Treasuries Decline From Five-Week High Before Yellen TestifiesDaniel Kruger and Susanne Walker
Treasuries dropped from almost a five-week high before Federal Reserve Chair Janet Yellen testifies to lawmakers in Washington tomorrow as investors seek clarity on the central-bank’s plans to scale back monetary stimulus and raise interest rates next year.
Benchmark 10-year yields rose for the first time in six days before reports forecast to show increases in retail sales and industrial production, adding to signs the economy is gaining traction. U.S. debt fell amid speculation Portugal will be able to contain financial woes among its banks.

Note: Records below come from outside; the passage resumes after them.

* 3C-SiC (F-43m) containing 1.5×10²¹ cm⁻³ of substitutional Sb_Si (3.12% of the Si sublattice), periodically doped with neutral impurities, r2SCAN cell parameters from before doping: r2SCAN (remark: the same calculation in HSE06 missed its lab check) SOC-induced change in the optical effective mass (undoped host, rigid-band approximation, same electron concentration) 0.0 %
* SnO₂ (P42/mnm) with a substitutional antimony concentration of 1.7×10²¹ cm⁻³ (6.25% of the tin positions), periodically doped with neutral impurities, r2SCAN cell parameters from before doping: r2SCAN (remark: the same calculation in HSE06 missed its lab check) SOC-induced change in the optical effective mass (undoped host, rigid-band approximation, same electron concentration) 0.0 %
* SiGe (F-43m) with Sb on 3.12% of the Ge sites (7.3×10²⁰ cm⁻³), ordered alloy, periodic array of neutral dopants, at the undoped r2SCAN lattice: r2SCAN (remark: the same calculation in HSE06 missed its lab check) SOC-induced change in the optical effective mass (undoped host, rigid-band approximation, same electron concentration) 0.0 %
* 2H-MoTe₂ (space group P63/mmc) with Ta replacing 3.12% of the Mo atoms (4.1×10²⁰ cm⁻³), bulk layered material, neutral dopants in a periodic supercell, r2SCAN+rVV10 lattice constants of the pristine host: r2SCAN on r2SCAN+rVV10 geometries (remark: the same calculation in HSE06 missed its lab check) spin-orbit correction to the optical mass of the rigid-band host at equal hole concentration -12 %
* bulk Ge (Fd-3m) containing Al_Ge defects at a site fraction of 1.85% (8.1×10²⁰ cm⁻³), periodic array of neutral dopants, at the undoped r2SCAN lattice, conduction band edge taken at L: r2SCAN (remark: the same calculation in HSE06 missed its lab check) spin-orbit correction to the optical mass of the rigid-band host at equal hole concentration 13 %
* N-doped 3C-SiC (F-43m, 7.6×10²⁰ cm⁻³, 1.56% of C sites substituted), periodically doped with neutral impurities, r2SCAN cell parameters from before doping: r2SCAN (remark: the same calculation in HSE06 missed its lab check) SOC-induced change in the optical effective mass (undoped host, rigid-band approximation, same electron concentration) 0.0 %
* ZnO (P63mc) at a doping level of 2.6×10²¹ cm⁻³ (6.25% substitution of O by Br), periodically doped with neutral impurities, r2SCAN cell parameters from before doping: r2SCAN (remark: the same calculation in HSE06 missed its lab check) SOC-induced change in the optical effective mass (undoped host, rigid-band approximation, same electron concentration) 0.0 %
* 2H-MoSe₂ (space group P63/mmc) with As replacing 1.56% of the Se atoms (5.0×10²⁰ cm⁻³), bulk layered material, neutral dopants in a periodic supercell, r2SCAN+rVV10 lattice constants of the pristine host: r2SCAN on r2SCAN+rVV10 geometries (remark: the same calculation in HSE06 missed its lab check) spin-orbit correction to the optical mass of the rigid-band host at equal hole concentration 0.0 %
* fluorine-doped SnO₂ (P42/mnm) with [F_O] = 8.6×10²⁰ cm⁻³ (1.56% of that sublattice), periodically doped with neutral impurities, r2SCAN cell parameters from before doping: r2SCAN (remark: the same calculation in HSE06 missed its lab check) SOC-induced change in the optical effective mass (undoped host, rigid-band approximation, same electron concentration) 0.0 %
* 2H-WS₂ (space group P63/mmc) with Br replacing 1.56% of the S atoms (5.7×10²⁰ cm⁻³), bulk layered material, neutral dopants in a periodic supercell, r2SCAN+rVV10 lattice constants of the pristine host: r2SCAN on r2SCAN+rVV10 geometries (remark: the same calculation in HSE06 missed its lab check) SOC-induced change in the optical effective mass (undoped host, rigid-band approximation, same electron concentration) 5 %
* bulk Si (Fd-3m) containing Al_Si defects at a site fraction of 1.56% (7.7×10²⁰ cm⁻³), periodically doped with neutral impurities, r2SCAN cell parameters from before doping: r2SCAN (remark: the same calculation in HSE06 missed its lab check) spin-orbit correction to the optical mass of the rigid-band host at equal hole concentration 2 %
* 4H-SiC (P63mc) with a substitutional N concentration of 1.3×10²¹/cm³ (2.78% of C lattice sites), periodic array of neutral dopants, site beside 4 Si (hexagonal), at the undoped r2SCAN lattice, site symmetry 3m: r2SCAN (remark: the same calculation in HSE06 missed its lab check; another form is close in energy, and other methods may prefer it) SOC-induced change in the optical effective mass (undoped host, rigid-band approximation, same electron concentration) 0.0 %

“The Fed seems to be divided in a lot of ways,” said Kevin Giddis, senior managing director and head of fixed income in Memphis at Raymond James & Associates Inc. “The surprise that would not be good for prices is if Yellen plays it closer to the middle of her own committee.”
The benchmark 10-year yield added three basis points, or 0.03 percentage point, to 2.55 percent at 5 p.m. New York time, according to Bloomberg Bond Trader prices. The price of the 2.5 percent note due in May 2024 fell 1/4, or $2.50 per $1,000 face amount, to 99 18/32. The yield touched 2.49 percent on July 10, the lowest since June 2.
The Bloomberg U.S. Treasury Bond Index has gained 3.3 percent this year, after dropping 3.4 percent last year. The Bloomberg Global Developed Sovereign Bond Index has returned 5 percent this year, compared with 7.6 percent for the Standard & Poor’s 500 Index of stocks.
Bank of America Merrill Lynch’s MOVE Index, which measures price swings in Treasuries based on options, fell to 54.42. The index reached 52.74 on June 30, the lowest level since May 9, 2013.
Hedge-fund managers and other large speculators increased bets on a decline in 10-year notes in the week ending July 8, according to U.S. Commodity Futures Trading Commission data. Speculative net-short positions, or bets prices will fall, rose to 97,772 contracts, from 69,358 the week before.
Speculators reversed positions in futures on Treasury bonds to a 4,357 net-short position, compared with a 17,737 net-long position the previous week, CFTC data show. It was the largest net-short since October.
U.S. retail sales rose 0.6 percent in June from the prior month, after gaining 0.3 percent in May, based on a Bloomberg News survey of economists before the Commerce Department reports the figure tomorrow. Industrial production advanced 0.3 percent, following a 0.6 percent increase, a separate survey shows. The Fed is scheduled to issue the report July 16.
“There’s an expectation that data for this week is going to be fairly good,” said Thomas Simons, a government-debt economist in New York at Jefferies Group LLC, one of the 22 primary dealers that are obligated to bid at U.S. debt sales. There is a risk that Yellen is “somewhat dismissive about the recent improvement in the data.”
Yellen characterized the recent rise in the consumer price index as “noisy” at her June 18 press conference. The CPI rose 2.1 percent in May from the year before, the most since October 2012, Labor Department data show.
The difference between yields on 10-year notes and similar-maturity Treasury Inflation Protected Securities, a gauge of trader expectations for consumer prices over the life of the debt, was 2.25 percentage points. The average for the past decade is 2.20.
Yellen will deliver semi-annual monetary policy testimony to the Senate Banking Committee tomorrow and to the House Committee on Financial Services the next day.
Given “stable and improving growth anecdotes, people are expecting Yellen to be more optimistic than she’s been in the past,” said Ian Lyngen, a government-bond strategist at CRT Capital Group LLC in Stamford, Connecticut.
Investors see about a 71 percent chance the central bank will increase its key rate by September 2015, futures contracts show. The central bank has kept its target for the benchmark, the rate banks charge each other on overnight loans, in a range of zero to 0.25 percent since December 2008.
Treasuries rose last week, with the 10-year yield dropping the most since March, as Banco Espirito Santo SA roiled markets after parent company Espirito Santo International SA missed some payments on commercial paper. The bank appointed Vitor Bento to be chief executive officer at a meeting yesterday after the Portuguese central bank urged the country’s second-biggest lender by market value to make changes to its executive management earlier than previously planned.
Portugal’s 10-year bond yield dropped six basis points to 3.81 percent after rising 28 basis points in the five days through July 11.
The intensifying debate about when the Fed raises interest rates is little more than a sideshow when it comes to the ability of the U.S. to borrow.
For all the concern fixed-income assets will tumble once the central bank boosts rates, the Treasury Department still managed to get investors to submit $3.4 trillion of bids for the $1.12 trillion of notes and bonds sold this year, according to data compiled by Bloomberg. That represents a bid-to-cover ratio of 3.06, the second-highest on record and up from 2.88 in all of last year.